[Assigned task]
Please answer these questions from the shocpp text excerpt, one per line:
1. What confirmation status is always given for BootNotification?
2. By what number is the account ID multiplied to build the Transaction ID?
3. In what language is shocpp-summary available?

[Text excerpt]
· · · · ·

Implemented OCPP requests/calls

Incoming

Incoming requests are handled by the main while read loop in shocpp-backend as they arrive on stdin.

• BootNotification - Confirmation status is always Accepted, contains the currentTime and heartbeat interval.
• StatusNotification - Confirmation always contains an empty payload field.
• Heartbeat - Confirmation contains the currentTime field.
• Authorize - The main loop extracts the idTag field early on, and the confirmation to Authorize sends that result in the status field.
• StartTransaction - The confirmation to StartTransaction returns the same authorization status field as with Authorize, and also a transactionId, generated according to the model described below.
• StopTransaction - On receipt of the StopTransaction Request, shocpp-backend disassembls the transactionID and determines account and consumption.

Outgoing

• The script generates no outgoing requests at this time, other than those handed to it via shocpp-command.

Transaction ID model

shocpp keeps no state, but offloads state into the Transaction ID:

• Rumor has it that transaction IDs are signed Int32, so max transaction ID is 2.147.483.647.
• The account ID from tags.json for a given (RF)ID tag is multiplied x 10000000. The Wh meter reading at start is converted to kWh and added to it. This number is the Transaction ID.
• On end of transaction, the transaction ID transmitted by the charger in the StopTransaction request is disassembled back into account ID and meter reading at start, based on which the consumption is calculated.
• By this calculation,
  • shocpp can serve up to 214 accounts, and infinite™ (RF)ID tags, and
  • at a meter reading of 10 GWh, the world comes to an end.

Accounting

Accounting records are written to accountingdir/year/month/unixtime-random.json:

$ tree accounting/
accounting/
└── 2023
    └── 09
        ├── 1693673985-cb298fc7f419.json
        ├── 1693688702-6e9c73294697.json
        └── 1693727530-0326fd891def.json

2 directories, 3 files
$ jq . accounting/2023/09/1693727530-0326fd891def.json
{
  "localtime": "2023-09-03 09:52:10",
  "unixtime": "1693727530",
  "account": "family-y",
  "begin_kwh": "9042",
  "end_kwh": "9075",
  "consumed_kwh": "33"
}

All records can be summed up using shocpp-summary (german language only), e.g. on the first day of a month:

$ bin/shocpp-summary $(date -d '1 week ago' '+%Y') $(date -d '1 week ago' '+%m')

Future TODOs

• Implement more functionality:
  • Power level, phase switching and overall solar integration, should be easy to implement through shocpp-command.
• Command routing in shocpp-command:
  • Add identification of charger (serial number) to shocpp-command invocation, signal all processes, have the request sent by the process that is in contact with the given charger.
  • Note that the serial number is never actively transmitted after BootNotification and will have to be enumerated (how?) or kept as state.

· · · · ·

[Raw data]
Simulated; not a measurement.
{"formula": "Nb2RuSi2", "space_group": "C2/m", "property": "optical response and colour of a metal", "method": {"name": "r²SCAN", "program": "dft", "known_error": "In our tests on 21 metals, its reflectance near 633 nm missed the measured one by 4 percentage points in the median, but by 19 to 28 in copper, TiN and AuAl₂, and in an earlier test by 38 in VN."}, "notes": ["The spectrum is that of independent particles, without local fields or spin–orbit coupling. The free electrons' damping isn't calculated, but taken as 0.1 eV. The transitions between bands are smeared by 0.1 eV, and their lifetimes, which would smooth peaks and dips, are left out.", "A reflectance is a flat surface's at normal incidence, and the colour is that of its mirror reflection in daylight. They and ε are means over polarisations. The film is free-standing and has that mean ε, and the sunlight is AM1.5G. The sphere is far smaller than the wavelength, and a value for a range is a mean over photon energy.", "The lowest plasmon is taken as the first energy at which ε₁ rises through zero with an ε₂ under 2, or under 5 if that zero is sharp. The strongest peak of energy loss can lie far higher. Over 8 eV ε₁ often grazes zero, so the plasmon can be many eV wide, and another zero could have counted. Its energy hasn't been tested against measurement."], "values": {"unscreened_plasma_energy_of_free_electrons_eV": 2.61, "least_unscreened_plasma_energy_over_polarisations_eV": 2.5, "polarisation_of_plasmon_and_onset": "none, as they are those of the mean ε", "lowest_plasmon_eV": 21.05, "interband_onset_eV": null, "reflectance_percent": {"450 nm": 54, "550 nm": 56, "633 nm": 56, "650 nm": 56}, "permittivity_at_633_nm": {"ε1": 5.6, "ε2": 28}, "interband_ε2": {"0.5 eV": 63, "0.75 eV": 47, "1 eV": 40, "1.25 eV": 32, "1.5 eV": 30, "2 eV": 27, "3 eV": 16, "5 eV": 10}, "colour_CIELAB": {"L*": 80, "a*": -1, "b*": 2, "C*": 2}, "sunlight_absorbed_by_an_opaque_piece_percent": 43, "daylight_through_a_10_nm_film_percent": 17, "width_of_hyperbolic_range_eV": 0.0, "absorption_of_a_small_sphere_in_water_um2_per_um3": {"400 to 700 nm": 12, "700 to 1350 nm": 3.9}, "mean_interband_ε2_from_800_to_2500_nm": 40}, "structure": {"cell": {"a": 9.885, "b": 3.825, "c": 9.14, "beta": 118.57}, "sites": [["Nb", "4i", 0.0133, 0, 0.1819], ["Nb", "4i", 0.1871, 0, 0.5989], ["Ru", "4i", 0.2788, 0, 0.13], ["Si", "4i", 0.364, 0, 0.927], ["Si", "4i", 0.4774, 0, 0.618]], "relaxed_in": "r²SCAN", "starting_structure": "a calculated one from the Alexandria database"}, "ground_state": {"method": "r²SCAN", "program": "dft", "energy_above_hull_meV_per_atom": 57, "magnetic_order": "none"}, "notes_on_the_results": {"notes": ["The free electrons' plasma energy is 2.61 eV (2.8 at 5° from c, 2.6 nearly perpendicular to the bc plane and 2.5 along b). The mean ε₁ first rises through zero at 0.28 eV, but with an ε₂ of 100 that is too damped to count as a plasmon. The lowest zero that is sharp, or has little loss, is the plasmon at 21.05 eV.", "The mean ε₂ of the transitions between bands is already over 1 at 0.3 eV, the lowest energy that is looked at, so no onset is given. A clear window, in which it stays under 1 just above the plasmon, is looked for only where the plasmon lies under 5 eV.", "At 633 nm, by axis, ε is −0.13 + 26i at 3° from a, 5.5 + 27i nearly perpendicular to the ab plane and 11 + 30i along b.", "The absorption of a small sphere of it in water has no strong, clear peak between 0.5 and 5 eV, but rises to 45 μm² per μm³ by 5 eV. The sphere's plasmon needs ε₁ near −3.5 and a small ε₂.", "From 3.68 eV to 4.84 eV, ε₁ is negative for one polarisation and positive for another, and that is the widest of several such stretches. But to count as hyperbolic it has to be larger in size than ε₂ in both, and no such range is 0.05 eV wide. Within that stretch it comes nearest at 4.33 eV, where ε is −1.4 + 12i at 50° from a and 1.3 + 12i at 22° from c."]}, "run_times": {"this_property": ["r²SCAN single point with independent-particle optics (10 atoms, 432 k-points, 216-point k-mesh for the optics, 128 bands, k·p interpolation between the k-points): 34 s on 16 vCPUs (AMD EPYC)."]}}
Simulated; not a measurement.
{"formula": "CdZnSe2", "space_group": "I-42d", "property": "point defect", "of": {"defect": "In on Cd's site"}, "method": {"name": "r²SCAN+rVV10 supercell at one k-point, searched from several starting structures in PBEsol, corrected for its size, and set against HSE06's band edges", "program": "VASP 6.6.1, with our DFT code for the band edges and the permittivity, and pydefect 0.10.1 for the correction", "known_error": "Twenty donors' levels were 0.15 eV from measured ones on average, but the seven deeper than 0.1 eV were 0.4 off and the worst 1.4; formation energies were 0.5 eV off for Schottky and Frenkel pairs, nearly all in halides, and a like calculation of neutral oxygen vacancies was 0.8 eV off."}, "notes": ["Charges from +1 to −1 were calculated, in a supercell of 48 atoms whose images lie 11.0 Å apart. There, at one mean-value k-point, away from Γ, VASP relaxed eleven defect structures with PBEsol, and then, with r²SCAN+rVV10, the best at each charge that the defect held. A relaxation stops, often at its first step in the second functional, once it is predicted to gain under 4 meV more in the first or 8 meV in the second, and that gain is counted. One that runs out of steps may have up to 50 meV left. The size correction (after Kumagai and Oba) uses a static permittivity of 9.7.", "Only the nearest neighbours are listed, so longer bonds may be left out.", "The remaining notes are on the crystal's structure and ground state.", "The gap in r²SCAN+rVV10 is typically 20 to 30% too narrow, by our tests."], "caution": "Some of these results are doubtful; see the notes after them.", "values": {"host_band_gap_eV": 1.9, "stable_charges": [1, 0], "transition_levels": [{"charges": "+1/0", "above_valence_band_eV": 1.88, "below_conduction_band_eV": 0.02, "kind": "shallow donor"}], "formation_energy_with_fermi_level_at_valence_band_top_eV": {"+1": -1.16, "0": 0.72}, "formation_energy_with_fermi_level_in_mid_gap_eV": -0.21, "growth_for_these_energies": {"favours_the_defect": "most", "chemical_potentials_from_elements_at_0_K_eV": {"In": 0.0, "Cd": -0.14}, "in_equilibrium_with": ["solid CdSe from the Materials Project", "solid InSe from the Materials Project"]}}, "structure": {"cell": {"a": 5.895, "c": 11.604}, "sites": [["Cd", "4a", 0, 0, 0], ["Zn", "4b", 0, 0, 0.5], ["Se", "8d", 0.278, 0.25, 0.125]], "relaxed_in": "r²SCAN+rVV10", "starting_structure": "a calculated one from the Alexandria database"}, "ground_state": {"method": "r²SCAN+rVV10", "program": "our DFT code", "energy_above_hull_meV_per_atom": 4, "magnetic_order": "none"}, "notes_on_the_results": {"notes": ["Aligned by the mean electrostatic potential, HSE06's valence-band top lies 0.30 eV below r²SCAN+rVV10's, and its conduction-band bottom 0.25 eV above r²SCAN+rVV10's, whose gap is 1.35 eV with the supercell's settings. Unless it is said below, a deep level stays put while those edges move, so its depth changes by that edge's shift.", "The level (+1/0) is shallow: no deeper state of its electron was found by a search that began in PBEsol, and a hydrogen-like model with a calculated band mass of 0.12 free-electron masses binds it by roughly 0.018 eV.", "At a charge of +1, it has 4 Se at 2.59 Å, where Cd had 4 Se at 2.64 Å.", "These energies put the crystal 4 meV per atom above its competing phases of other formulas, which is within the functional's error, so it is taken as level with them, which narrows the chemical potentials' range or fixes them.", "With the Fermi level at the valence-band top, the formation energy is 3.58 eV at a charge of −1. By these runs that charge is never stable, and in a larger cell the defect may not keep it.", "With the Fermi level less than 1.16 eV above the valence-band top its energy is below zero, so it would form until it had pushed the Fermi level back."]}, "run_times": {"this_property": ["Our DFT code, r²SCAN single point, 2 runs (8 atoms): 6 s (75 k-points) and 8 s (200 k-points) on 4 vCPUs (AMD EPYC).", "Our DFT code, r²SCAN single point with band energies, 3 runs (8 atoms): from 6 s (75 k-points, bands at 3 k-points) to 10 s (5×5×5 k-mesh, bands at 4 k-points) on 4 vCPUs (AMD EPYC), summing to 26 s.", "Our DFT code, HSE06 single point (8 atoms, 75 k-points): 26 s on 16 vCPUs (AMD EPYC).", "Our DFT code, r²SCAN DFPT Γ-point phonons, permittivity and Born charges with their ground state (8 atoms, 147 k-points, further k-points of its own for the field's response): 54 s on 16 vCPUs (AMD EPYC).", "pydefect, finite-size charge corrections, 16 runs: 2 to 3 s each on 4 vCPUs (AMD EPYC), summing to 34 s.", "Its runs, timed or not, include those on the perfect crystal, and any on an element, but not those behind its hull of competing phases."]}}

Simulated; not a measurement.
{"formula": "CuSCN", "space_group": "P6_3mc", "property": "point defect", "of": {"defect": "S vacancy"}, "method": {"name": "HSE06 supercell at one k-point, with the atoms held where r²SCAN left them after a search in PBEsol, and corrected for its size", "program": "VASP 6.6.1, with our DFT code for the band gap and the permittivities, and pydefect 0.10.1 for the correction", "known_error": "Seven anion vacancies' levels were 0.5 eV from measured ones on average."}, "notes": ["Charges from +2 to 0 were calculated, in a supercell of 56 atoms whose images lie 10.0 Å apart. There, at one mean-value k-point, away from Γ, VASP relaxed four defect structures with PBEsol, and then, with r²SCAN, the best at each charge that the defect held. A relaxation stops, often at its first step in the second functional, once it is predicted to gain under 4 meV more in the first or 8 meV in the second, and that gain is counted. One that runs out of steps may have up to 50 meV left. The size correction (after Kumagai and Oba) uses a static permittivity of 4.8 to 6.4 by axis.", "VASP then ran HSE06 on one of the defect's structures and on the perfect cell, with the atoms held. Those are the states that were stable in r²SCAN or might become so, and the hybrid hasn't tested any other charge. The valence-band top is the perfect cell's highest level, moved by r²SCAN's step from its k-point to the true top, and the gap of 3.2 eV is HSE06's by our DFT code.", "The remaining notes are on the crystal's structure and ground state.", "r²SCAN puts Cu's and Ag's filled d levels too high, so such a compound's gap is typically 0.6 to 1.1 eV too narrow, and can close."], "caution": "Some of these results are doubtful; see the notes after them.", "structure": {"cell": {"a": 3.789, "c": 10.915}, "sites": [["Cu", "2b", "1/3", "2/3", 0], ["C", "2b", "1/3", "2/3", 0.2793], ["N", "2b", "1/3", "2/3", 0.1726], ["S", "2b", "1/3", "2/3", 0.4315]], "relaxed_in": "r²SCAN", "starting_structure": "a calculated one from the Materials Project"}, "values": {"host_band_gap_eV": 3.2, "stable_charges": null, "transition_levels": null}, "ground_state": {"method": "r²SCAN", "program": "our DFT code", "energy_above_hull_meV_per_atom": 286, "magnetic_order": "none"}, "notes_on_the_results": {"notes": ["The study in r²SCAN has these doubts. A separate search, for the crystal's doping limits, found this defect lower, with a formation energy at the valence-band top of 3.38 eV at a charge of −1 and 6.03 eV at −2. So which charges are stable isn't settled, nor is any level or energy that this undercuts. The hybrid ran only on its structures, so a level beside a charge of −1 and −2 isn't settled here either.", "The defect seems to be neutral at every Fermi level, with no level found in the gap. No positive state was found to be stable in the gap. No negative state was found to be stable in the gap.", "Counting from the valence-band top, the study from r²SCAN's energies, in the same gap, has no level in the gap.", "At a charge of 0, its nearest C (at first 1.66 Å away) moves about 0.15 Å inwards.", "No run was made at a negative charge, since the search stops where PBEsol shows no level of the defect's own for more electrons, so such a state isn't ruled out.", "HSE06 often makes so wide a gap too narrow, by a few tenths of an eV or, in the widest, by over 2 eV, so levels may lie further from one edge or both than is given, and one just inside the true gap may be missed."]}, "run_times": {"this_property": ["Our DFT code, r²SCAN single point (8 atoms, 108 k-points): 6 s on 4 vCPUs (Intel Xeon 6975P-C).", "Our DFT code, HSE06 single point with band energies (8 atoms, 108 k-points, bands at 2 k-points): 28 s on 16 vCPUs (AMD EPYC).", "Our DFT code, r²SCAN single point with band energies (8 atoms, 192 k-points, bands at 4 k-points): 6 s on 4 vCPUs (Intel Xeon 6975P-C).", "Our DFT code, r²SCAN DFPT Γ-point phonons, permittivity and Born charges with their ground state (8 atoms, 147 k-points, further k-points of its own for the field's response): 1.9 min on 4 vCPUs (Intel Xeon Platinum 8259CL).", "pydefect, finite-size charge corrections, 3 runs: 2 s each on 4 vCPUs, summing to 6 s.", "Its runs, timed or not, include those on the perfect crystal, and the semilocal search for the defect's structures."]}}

· · · · ·

[Result below]
1. Accepted
2. 10000000
3. German only